Defendants also filed a cross-bill for an accounting in respect of the transactions complained of, especially in reference to the issue of the alleged mortgage bonds and the preferred and common stock, and if, on such accounting, anything should appear to be due from any of the defendants to the straw-paper company, a decree might be entered for the payment of the same, and that the receiver theretofore appointed might be removed and a proper and practical person be appointed receiver in his stead, with power to take possession of the property, as well as of the books, papers, and writings of the Columbia Straw-Paper Company, and that an injunction issue restraining the officers and directors of the company from interfering with his possession. The cross-bill was subsequently stricken from the files.
Defendants later amended their answer, alleging that the bonds and mortgage were part of an illegal scheme to create a monopoly, regulate prices, and prevent competition among the mills purchases, who had, prior to the consolidation, been in active competition with each other.
The case was referred to a master to take proofs and report the testimony. He reported that the material allegations of the bill were sustained by the proofs; that all of the one thousand bonds set up in the bill were negotiated and sold and were outstanding and valid obligations of the company; that the company made default in redeeming the first one hundred bonds maturing December 1, 1893, as well as one hundred and five bonds maturing December 1, 1894; that the company also made default in the payment of interest upon its bonds due June 1 and December 1, 1894, though the same was duly demanded; that, by reason thereof, and of the execution obtained by Flanagan, the complainants declared the principal and interest of the entire issue to be immediately due and payable; that they had been requested in writing by the holders of more than one-third of the bonds to enforce the provisions of
the deed of trust; that the company had been for some time and was still insolvent; that at the date of the report, there was due upon the bonds, principal and interest, $1,249,632.86; that the contention of the defendants that the bonds were not issued and outstanding was not supported by the testimony; that the contention that the stock of the company, which passed into the hands of Emanuel Stein by virtue of his contract with the company, was not fully paid-up stock was also not supported; that as a matter of fact such stock was received by Stein as fully paid stock, and that as a matter of law no question in regard to it between the stockholders of the company could be inquired into in this proceeding. He further found that there were no creditors of the company except those represented in this suit.

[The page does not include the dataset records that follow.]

{"compound": "V6CoSn", "space_group": "Pm-3", "method": "r²SCAN", "states at the Fermi level per eV per atom of its element (V 3d)": 1.20, "states at the Fermi level per eV per atom of its element (Co 3d)": 0.56, "states at the Fermi level per eV per atom of its element (Sn 5s)": 0.027, "states at the Fermi level per eV per atom of its element (Sn 5p)": 0.14}
{"compound": "SrIrZn2", "space_group": "Cmcm", "method": "r²SCAN", "states at the Fermi level per eV per atom of its element (Sr 4d)": 0.59, "states at the Fermi level per eV per atom of its element (Ir 5d)": 0.60, "states at the Fermi level per eV per atom of its element (Zn 3d)": 0.016}
{"compound": "YPt6Cu6", "space_group": "Immm", "method": "r²SCAN", "states at the Fermi level per eV per atom of its element (Y 4d)": 0.27, "states at the Fermi level per eV per atom of its element (Pt 5d)": 0.30, "states at the Fermi level per eV per atom of its element (Cu 3d)": 0.12}
{"compound": "Pd2AuZn5", "space_group": "I4/mmm", "method": "r²SCAN", "states at the Fermi level per eV per atom of its element (Pd 4d)": 0.24, "states at the Fermi level per eV per atom of its element (Au 5d)": 0.056, "states at the Fermi level per eV per atom of its element (Zn 3d)": 0.006}
{"compound": "HfRuSn", "space_group": "Pnma", "method": "r²SCAN", "states at the Fermi level per eV per atom of its element (Hf 5d)": 0.25, "states at the Fermi level per eV per atom of its element (Ru 4d)": 0.22, "states at the Fermi level per eV per atom of its element (Sn 5s)": 0.008, "states at the Fermi level per eV per atom of its element (Sn 5p)": 0.058}
{"compound": "Pd3Pt4Zn2", "space_group": "C2/m", "method": "r²SCAN", "states at the Fermi level per eV per atom of its element (Pd 4d)": 0.66, "states at the Fermi level per eV per atom of its element (Pt 5d)": 1.07, "states at the Fermi level per eV per atom of its element (Zn 3d)": 0.005}
{"compound": "ordered Ni3Sn0.5Ge0.5", "space_group": "P-6m2", "method": "r²SCAN", "states at the Fermi level per eV per atom of its element (Ni 3d)": 0.56, "states at the Fermi level per eV per atom of its element (Sn 5s)": 0.048, "states at the Fermi level per eV per atom of its element (Sn 5p)": 0.19, "states at the Fermi level per eV per atom of its element (Ge 4s)": 0.043, "states at the Fermi level per eV per atom of its element (Ge 4p)": 0.25}
{"compound": "La2NiBi4", "space_group": "P-4m2", "method": "r2SCAN+rVV10", "states at the Fermi level per eV per atom of its element (La 5d)": 0.43, "states at the Fermi level per eV per atom of its element (La 4f)": 0.094, "states at the Fermi level per eV per atom of its element (Ni 3d)": 0.73, "states at the Fermi level per eV per atom of its element (Bi 6s)": 0.018, "states at the Fermi level per eV per atom of its element (Bi 6p)": 0.40}
{"compound": "ZnInSb2", "space_group": "I-42d", "method": "r2SCAN+rVV10", "states at the Fermi level per eV per atom of its element (Zn 3d)": 0.036, "states at the Fermi level per eV per atom of its element (In 5s)": 0.014, "states at the Fermi level per eV per atom of its element (In 5p)": 0.22, "states at the Fermi level per eV per atom of its element (Sb 5s)": 0.017, "states at the Fermi level per eV per atom of its element (Sb 5p)": 0.88}
{"compound": "Mg2RuSi2", "space_group": "C2/m", "method": "r²SCAN", "states at the Fermi level per eV per atom of its element (Ru 4d)": 0.70, "states at the Fermi level per eV per atom of its element (Si 3p)": 0.35}
{"compound": "Y8IrIn3", "space_group": "P6_3mc", "method": "r²SCAN", "states at the Fermi level per eV per atom of its element (Y 4d)": 0.096, "states at the Fermi level per eV per atom of its element (Ir 5d)": 0.024, "states at the Fermi level per eV per atom of its element (In 5s)": 0.003, "states at the Fermi level per eV per atom of its element (In 5p)": 0.042}
{"compound": "In12Ga2Sn5", "space_group": "C2/m", "method": "r²SCAN", "states at the Fermi level per eV per atom of its element (In 5s)": 0.13, "states at the Fermi level per eV per atom of its element (In 5p)": 0.32, "states at the Fermi level per eV per atom of its element (Ga 4s)": 0.096, "states at the Fermi level per eV per atom of its element (Ga 4p)": 0.27, "states at the Fermi level per eV per atom of its element (Sn 5s)": 0.083, "states at the Fermi level per eV per atom of its element (Sn 5p)": 0.42}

DFT results

r2SCAN+rVV10 predicts that CsRb3Ag2Bi2 in Pm has an effective hole mass parallel to b of 2.6 m₀, a hole mass along an axis tilted 7° from [101] of 2.7 m₀ and a hole mass along an axis tilted 12° from [10−1] of 5.4 m₀. r2SCAN predicts that Sr3H5Br in Cmcm has a mh* along a of 0.60 m₀, an effective hole mass along the crystallographic c axis of 0.61 m₀ and an effective hole mass parallel to b of 8.8 m₀. r2SCAN predicts that CoSc7Cl12 in R-3 has a hole eff. mass (ab plane) of 3.5 m₀ and an effective hole mass along the crystallographic c axis of 4.6 m₀. r2SCAN+rVV10 gives Cd(NH3)2B6O10N2H6 in Fdd2 a mh* along a of 3.6 m₀, an effective hole mass parallel to b of 4.2 m₀ and an effective hole mass along the crystallographic c axis of 4.8 m₀. r2SCAN gives Li2MnRhO6 in C2 an effective hole mass parallel to b of 1.4 m₀ and a mh* along a of 1.6 m₀. r2SCAN+rVV10 predicts that UHICl in R3m has a hole eff. mass (ab plane) of 20 m₀. r2SCAN+rVV10 gives CaGeTe2 in P4/mmm a hole eff. mass (ab plane) of 0.090 m₀ and an effective hole mass along the crystallographic c axis of 0.27 m₀. r2SCAN gives CaTcO4 in I41/a a hole eff. mass (ab plane) of 5.8 m₀. r2SCAN predicts that Na3Yb2(BO3)3 in Amm2 has a mh* along a of 2.0 m₀, an effective hole mass along the crystallographic c axis of 3.8 m₀ and an effective hole mass parallel to b of 8.8 m₀. r2SCAN+U gives MnInCl2F in P4/mmm a hole eff. mass (ab plane) of 0.52 m₀ and an effective hole mass along the crystallographic c axis of 0.46 m₀. r2SCAN predicts that PbVSbO6 in P312 has a hole eff. mass (ab plane) of 0.87 m₀ and an effective hole mass along the crystallographic c axis of 0.50 m₀. r2SCAN+rVV10 predicts that Tl2YGaCl6 in R-3 has a hole eff. mass (ab plane) of 1.4 m₀ and an effective hole mass along the crystallographic c axis of 2.8 m₀. r2SCAN+rVV10 predicts that K2SeCl4 in I4/mmm has a hole eff. mass (ab plane) of 6.9 m₀ and an effective hole mass along the crystallographic c axis of 17 m₀. r2SCAN+rVV10 predicts that C6H26N4O10S2 in P-1 has a hole mass along an axis tilted 2° from [101] of 22 m₀ and a hole effective mass at 10° from the normal to the ac plane of 33 m₀. r2SCAN+rVV10 gives C6H8Mn3O10P2 in P21/c an effective hole mass parallel to b of 2.6 m₀, a mh at 2° to [001] of 2.9 m₀ and a valence-band hole effective mass at an angle of 2° to the reciprocal axis a* of 19 m₀. r2SCAN predicts that Ba3ZrNb4O15 in P4bm has an effective hole mass along the crystallographic c axis of 0.23 m₀. r2SCAN gives K2Hf(AsO4)2 in P-3 a hole eff. mass (ab plane) of 14 m₀ and an effective hole mass along the crystallographic c axis of 7.2 m₀. r2SCAN+rVV10 predicts that YUS4 in C2/m has a mh* along a of 28 m₀. r2SCAN gives Li2SiOS2 in Cmc21 a mh* along a of 0.80 m₀, an effective hole mass along the crystallographic c axis of 1.6 m₀ and an effective hole mass parallel to b of 4.1 m₀. r2SCAN+U predicts that NH4MnF3 in Pnma has a mh* along a of 5.6 m₀ and an effective hole mass along the crystallographic c axis of 6.2 m₀. r2SCAN+rVV10 predicts that Na3ScPu2Se6 in C2/m has an effective hole mass parallel to b of 0.30 m₀, a hole effective mass at 4° from the a axis of 0.78 m₀ and a valence-band hole effective mass at an angle of 4° to the reciprocal axis c* of 6.2 m₀. r2SCAN gives Ba2CaWN4 in Pbca a mh* along a of 4.0 m₀, an effective hole mass parallel to b of 6.7 m₀ and an effective hole mass along the crystallographic c axis of 7.1 m₀. r2SCAN predicts that CaBi2O3(TeO3) in R3 has a hole eff. mass (ab plane) of 0.89 m₀ and an effective hole mass along the crystallographic c axis of 3.2 m₀. r2SCAN+U gives NiGa2GeO6 in C2/c an effective hole mass parallel to b of 3.7 m₀, a hole mass along an axis tilted 15° from [10−1] of 7.7 m₀ and a hole mass along an axis tilted 17° from [101] of 22 m₀. r2SCAN gives Ag2BiSbS4 in Imma an effective hole mass along the crystallographic c axis of 0.22 m₀, an effective hole mass parallel to b of 0.77 m₀ and a mh* along a of 0.98 m₀. r2SCAN predicts that Tl2Ag2NpS4 in C2/m has an effective hole mass parallel to b of 0.59 m₀, a hole effective mass at 3° from the a axis of 1.6 m₀ and a valence-band hole effective mass at an angle of 3° to the reciprocal axis c* of 7.9 m₀. r2SCAN+U gives La2NiGeO6 in C2/m a mh* normal to the bc plane of 0.85 m₀, an effective hole mass along the crystallographic c axis of 1.8 m₀ and an effective hole mass parallel to b of 1.9 m₀. r2SCAN+rVV10 predicts that C16H18OS in P-1 has a valence-band hole effective mass at an angle of 4° to the reciprocal axis a* of 7.8 m₀ and a mh* (2° from b) of 15 m₀. r2SCAN+rVV10 gives K3Pb2PaS6 in C2/m a mh* along a of 0.67 m₀ and an effective hole mass parallel to b of 0.69 m₀. r2SCAN+rVV10 predicts that K2MgBr3F in Immm has a mh* along a of 0.53 m₀, an effective hole mass parallel to b of 4.9 m₀ and an effective hole mass along the crystallographic c axis of 9.2 m₀. r2SCAN+rVV10 predicts that Ca2AuP in R-3m has a hole eff. mass (ab plane) of 2.8 m₀ and an effective hole mass along the crystallographic c axis of 1.7 m₀. r2SCAN gives wolframite-type MgMoO4 in P2/c a mh at 23° to [001] of 1.9 m₀, a valence-band hole effective mass at an angle of 23° to the reciprocal axis a* of 3.0 m₀ and an effective hole mass parallel to b of 5.5 m₀.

DFT results

Formula; Space group; System; Theory; Remark; Result; observed
Ba3Os2RuRh3P6; No. 22; -; PBEsol; -; "density of states within about 0.4 eV of the Fermi level 0.399 states/eV per atom; shear modulus (Hill average) 56.62 GPa; Young's modulus (Hill average) 143.5 GPa; highest zone-centre vibration of the computed cell 408.6 cm⁻¹; energy of mixing from BaRuRhP2 and BaOsRhP2 in the I-4m2 structure -1.465 meV/atom; Poisson's ratio (Hill average) 0.268"; -
GaSi3Sn4Bi4; No. 8; -; LDA; -; formation energy 0.31 eV per atom; -
Rh2ZnGe; No. 225; (110) facet, 10.6 Å thick film; OFR2; -; density of states within about 0.2 eV of the Fermi level 0.389 states/eV per atom; -
wurtzite-derived Zn2PN3; -; Sn_Zn defect, on 1 of 12 sublattice sites; TM; -; "calculated widest gap near the Fermi level 1.246 eV; calculated gap between filled and empty levels 1.246 eV"; undoped Zn2PN3 (Cmc21): band gap 3.7 eV (powder, diffuse reflectance)
CaMgSi2P4; No. 82; (100) facet, 9.5 Å thick film; optB88-vdW; -; ionization energy 5.57 eV; -
D022 VAl3; -; Cr_V defect, on 1 of 9 sublattice sites; PBEsol; -; "density of states within about 0.4 eV of the Fermi level 0.319 states/eV per atom; spin polarisation near the Fermi level 8.34 %; net spin moment of the cell 0.343 μB; largest spin moment on one atom 0.511 μB"; -
InSbSnS; R3m; -; r2SCAN; -; "lattice constant a 4.796 Å; lattice constant c 18.59 Å; density 5.211 g/cm³; mean distance to the nearest neighbour 2.692 Å; shortest distance between two atoms 2.562 Å"; -
WRh3; P63/mmc; Sr substituting for Rh, 5.56% Sr; PBEsol; -; density of states within about 0.4 eV of the Fermi level 0.773 states/eV per atom; -
ordered Cd0.2Hg0.6Zn0.2S; No. 8; Hg_i^0 defect, 30-atom supercell, referenced to the pure elements; PET-OMat-S+D3(BJ) (machine-learned potential); -; formation energy 1.47 eV; -
Sc5Bi4Te; No. 87; (100) facet, 9.3 Å thick film; PBEsol; -; work function 3.96 eV; -
Ti7CN6; No. 12; V_N^0 defect (site 2 of 3), periodic cell with 42 atoms; LDA; -; density of states within about 0.4 eV of the Fermi level 0.401 states/eV per atom; -
BaY3Ru; No. 194; (10-10) facet, 13.4 Å thick film; r2SCAN; -; surface energy 0.58 J/m²; -
ordered Zn0.125Cd0.375Hg0.5Te; No. 8; -; PBEsol; -; formation energy -0.23 eV per atom; -
Ba2ThCu2Se5; No. 12; (010) facet, 8.4 Å thick film; MS-B86bl; -; electron affinity 2.71 eV; -
ordered Ba2AsCl0.5I0.5; No. 10; Br_Cl defect, on 1 of 4 sublattice sites; HSE12s; -; "calculated widest gap near the Fermi level 1.713 eV; calculated gap between filled and empty levels 1.713 eV"; -
YbAl2Ge2; -; (0001)-oriented film, ≈14 Å thick, Al → Cd substitution at the outermost Al sites; PBEsol; doubtful; density of states within about 0.2 eV of the Fermi level 1.200 states/eV per atom; -
Hf5Ru4Co; No. 123; (101) facet, 12.5 Å thick film; r2SCAN+rVV10; -; density of states within about 0.2 eV of the Fermi level 0.437 states/eV per atom; -
ZrPd5Ag2; No. 139; (100) facet, 10.1 Å thick film; r2SCAN; -; work function 4.48 eV; -
Ti4MnIr; No. 123; -; MACE-MPA-0 (machine-learned potential); -; bulk modulus 169 GPa; -
Hf3AlCN; No. 164; V_Hf^0 defect (next to 6 N), 48-atom supercell, referenced to the pure elements; r2SCAN; -; formation energy 2.31 eV; -
SrAl; No. 194; (10-10) facet, 7.7 Å thick film; PET-MAD-S 1.6 (machine-learned potential); -; surface energy 0.86 J/m²; -
Pt2Al3; No. 164; Sc_Pt defect, on 1 of 18 sublattice sites; AM05; -; density of states within about 0.4 eV of the Fermi level 0.240 states/eV per atom; -
La3Ga4Cl; I4/mcm; Ge substituting for Ga, 1 in 16; AM05; doubtful: it includes the strain energy of another functional's geometry; substitution energy -0.23 eV; -
V5MnRu4; No. 123; -; HSE06; doubtful: it includes the strain energy of another functional's geometry; formation energy -0.20 eV per atom; -
TiMo3; No. 65; (010) facet, 4.5 Å thick film; LDA; doubtful; density of states within about 0.2 eV of the Fermi level 1.303 states/eV per atom; -
BaAu2Ga2; I4/mmm; neutral H interstitial, 25-atom cell, from the pure elements; MS0; doubtful: it includes the strain energy of another functional's geometry; formation energy -0.19 eV; -
CaTi2Ir2; No. 139; -; HSE06; -; density of states within about 0.2 eV of the Fermi level 0.611 states/eV per atom; -
Ti4GaC2As; P-6m2; Nb substituting for Ti (site 2 of 2), 1 in 16; PBEsol; -; density of states within about 0.4 eV of the Fermi level 0.471 states/eV per atom; -
K2AgVSe4; Fddd; (100) surface, 5.9 Å film; PBEsol; -; largest spin moment on one atom 1.790 μB; -
ordered Zr2Ge0.5Si0.5; No. 124; -; PBEsol; -; "elastic constant C33 243.9 GPa; elastic constant C44 112.4 GPa; Poisson's ratio (Hill average) 0.222; longitudinal speed of sound in a polycrystal 6.112 km/s; transverse speed of sound in a polycrystal 3.653 km/s; elastic Debye temperature 449.9 K"; -
Al2BAs3; No. 119; Si_B defect, on 1 of 5 sublattice sites; r2SCAN; -; "lattice constant a 3.837 Å; lattice constant c 16.47 Å; mean distance from the doped site to its 4 nearest neighbours 2.465 Å; change in volume per atom 2.524 %"; -
CdSiP2; No. 122; Mn_Si defect, on 1 of 10 sublattice sites; SCAN+rVV10; doubtful: it includes the strain energy of another functional's geometry; substitution energy 1.18 eV; -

Computed values

Task: estimate the r2SCAN+rVV10 result for an Al₈SiO₁₄(110) slab (Pmc2₁).
Answer: γ_surf 2.1 J/m^2

Q: What does r2SCAN+DMFT at 600 K with no U on the anions give for potassium iridium oxide (KIr₂O₆) (P3̄1m)?
A: The conductivity spectral weight from 0 to 0.5 eV in DMFT, normalised to its band-theory value is 96 %, the daylight transmittance at a film thickness of 10 nm from dynamical mean-field theory is 84.6 %, the DMFT solar absorptance of a flat metal surface is 63 %, the DMFT absorption coefficient at 633 nm is 14.7 per μm, the DMFT reflectance at 633 nm is 36 % and the paramagnetic gap from the DMFT optics calculation is 0.0 eV.

Task: estimate the r2SCAN meta-GGA result for CdInSbTe (Pmn2₁).
Answer: E_f -0.4 eV/atom

Q: What does r2SCAN+D4 give for Bi4Te2Se (R-3m)?
A: The V/N is 34 Å3/atom.

Task: estimate the r2SCAN meta-GGA result for zinc blende BePo.
Answer: rigidity modulus 35 GPa and Young's modulus 85 GPa

Task: estimate the r2SCAN meta-GGA result for bismuth oxide (Bi₄O₇) (P1̄).
Answer: aa component of the lattice thermal conductivity tensor at room temperature (BTE with r2SCAN force constants) 1.08 W/mK, phonon thermal conductivity along b at room temperature from r²SCAN Boltzmann transport calculations 0.90 W/mK, c-axis phonon thermal conductivity κ_ph at room temperature (Boltzmann transport equation, r²SCAN meta-GGA) 1.41 W/mK, phonon mean free path at 50% cumulative lattice thermal conductivity at room temperature (BTE, r2SCAN) 5.6 nm, lattice contribution to the thermal conductivity at room temperature (directional average, single isotope per element, r2SCAN + BTE) 1.14 W/mK and r2SCAN BTE 4ph share of heat-carrying phonon scattering at room temperature 22.7 %

Q: What does r2SCAN+rVV10 give for sulvanite-type Cu₃TaSe₄?
A: The wavenumber of the lowest optical phonon at the Γ point is 74 cm⁻¹, the max. Gamma-point phonon frequency (incl. LO/TO splitting) is 285 cm⁻¹ and the reciprocal effective permittivity for polarons (1/ε∞ − 1/ε0) is 0.0053.

Task: estimate the time-dependent r2SCAN result for Li₃Cu₂Al₃ intermetallic (R3m).
Answer: energy loss at the strongest EEL peak by time-dependent density functional theory 14.8 eV

Task: estimate the anisotropic Eliashberg theory in r2SCAN result for Pm₃CO₂ (C2/c).
Answer: superconducting transition temperature from anisotropic Eliashberg theory with the r2SCAN functional 0.4 K

Measurements on Er3CuGeS7 (P63) find a density of 6.0248 g/cm³ (hexagonal, calculated from X-ray cell).
Q: What does r2SCAN+rVV10 give for Er₃CuGeS₇ (P6₃)?
A: The D_calc is 6.07 g/cm3 and the energy above the convex hull of competing phases is -21 meV/atom.

Q: What does r2SCAN+rVV10 give for the (0001) surface of Sb3TeS2 (P-3m1)?
A: The work function φ is 4.3 eV.

Task: estimate the r2SCAN+D4 result for Ag₁₀Si₄O₁₃ (P1̄).
Answer: calculated band gap 0.7 eV

Task: estimate the r2SCAN meta-GGA result for the (110) surface of scandium hafnium silicide (ScHfSi₂) (Amm2).
Answer: γ_surf 1.5 J/m^2

Q: What does r2SCAN+U give for a clinopyroxene MnGeO₃(130) slab?
A: The γ_surf is 0.8 J/m^2.

Task: estimate the r2SCAN meta-GGA result for Fe2NiAl (F-43m).
Answer: E_f -0.3 eV/atom

Q: What does r2SCAN meta-GGA give for infinite-layer CaCuO₂?
A: The E_f is -2.0 eV/atom.

Q: What does r2SCAN meta-GGA give for the (211) surface of Rh6In2Si (Fm-3m)?
A: The work function φ is 4.7 eV.

Task: estimate the Ziman's formula (on r2SCAN's electron-phonon coupling, with PBEsol's spin-orbit correction) result for barium bismuth oxide (Ba₃BiO) (Pm3̄m).
Answer: r2SCAN phonon-limited temperature coefficient of resistivity α at room temperature with any correction for spin-orbit coupling 0.346 % per K

Q: What does r2SCAN+rVV10 give for ordered Ba₀.₅Sr₀.₅Hf₀.₅Zr₀.₅O₃ (F4̄3m)?
A: The D_calc is 6.85 g/cm3, the energy above the convex hull of competing phases is 27 meV/atom and the cohesive energy is 7.06 eV/atom.

As measured, AlB2 (P6/mmm) has a Young's modulus of 412 GPa.
Q: What does r2SCAN meta-GGA give for aluminum boride (AlB₂) (P6/mmm)?
A: The rigidity modulus is 126 GPa and the Young's modulus is 311 GPa.

Q: What does r2SCAN meta-GGA give for a MgGe₂O₅(100) slab (Pbam)?
A: The γ_surf is 1.1 J/m^2.

Q: What does Boltzmann equation in the hybrid HSE06+D3 give for magnesium gallium telluride (Mg₂Ga₂Te₅) (P3̄m1) (remark: relaxed again to a volume 10% smaller than its try's)?
A: The κ_ph anisotropy ratio (max/min, 300 K, HSE06-BTE) is 3.84, the relative coherence contribution to the lattice thermal conductivity at room temperature (BTE, HSE06) is 3.15 %, the avg. phonon linewidth/frequency (300 K, BTE, HSE06) is 2.14 %, the lowest directional lattice thermal conductivity at room temperature from the Boltzmann transport equation with HSE06 is 1.10 W/mK, the HSE06-BTE ⟨κ_l⟩ at room temperature is 3.18 W/mK and the HSE06 mean lattice thermal conductivity κ_lat at room temperature including boundary scattering in 50 nm grains is 2 W/mK.

Task: estimate the r2SCAN meta-GGA result for lanthanum rhenium nitride (LaReN₃) (R3̄c).
Answer: D_calc 9.96 g/cm3, energy above the convex hull of competing phases -92 meV/atom, cohesive energy 6.11 eV/atom and DOS at E_F 0.21 per eV per atom

Q: What does r2SCAN meta-GGA give for the (110) surface of Fe4RhSi (P4/mmm)?
A: The work function φ is 4.8 eV.

Task: estimate the r2SCAN meta-GGA result for MnCN2 (R-3m).
Answer: wavenumber of the lowest optical phonon at the Γ point 209 cm⁻¹

Task: estimate the r2SCAN+rVV10 result for thorium niobium carbide (ThNbC₂) (Pnma).
Answer: D_calc 9.65 g/cm3, energy above the convex hull of competing phases -7 meV/atom, cohesive energy 7.67 eV/atom and DOS at E_F 0.31 per eV per atom

Task: estimate the r2SCAN meta-GGA result for palladium zirconium fluoride (PdZrF₆) (R3̄).
Answer: rigidity modulus 16 GPa and Young's modulus 33 GPa

Q: What does DFT (PBEsol) give for La₂ON (R3̄m)?
A: The rigidity modulus is 68 GPa and the Young's modulus is 176 GPa.

Task: estimate the Boltzmann equation in r2SCAN+U result for Mg2FeNb2O8 (C2/c).
Answer: wave-like tunneling fraction of the lattice thermal conductivity at room temperature from the Boltzmann transport equation with r2SCAN+U 13.00 % and r2SCAN+U BTE mode-averaged phonon linewidth normalized by frequency at room temperature 1.80 %

Task: estimate the TASK result for Sr5W3O14 (Aea2).
Answer: calculated TASK band gap indirectness (E_dir − E_g) 0.21 eV

Task: estimate the r2SCAN0 result for scandium aluminum oxide (Sc₃AlO₆) (R3̄).
Answer: V/N 11 Å3/atom

Task: estimate the r2SCAN meta-GGA result for the (231) surface of Zr₄Ir intermetallic (I4/m).
Answer: work function φ 3.6 eV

The defendant stockholders, who were complainants in the cross-bill, filed exceptions to this report, which, upon a hearing by the court, was overruled, and a decree of sale nisi entered in favor of the original complainants. Northern Trust Co. v. Columbia Straw-Paper Co., 75 F. 936. On appeal to the Circuit Court of Appeals for the Seventh Circuit, the decree of the circuit court was affirmed. 80 F. 450. Whereupon the appellants applied for and were granted a writ of certiorari from this Court.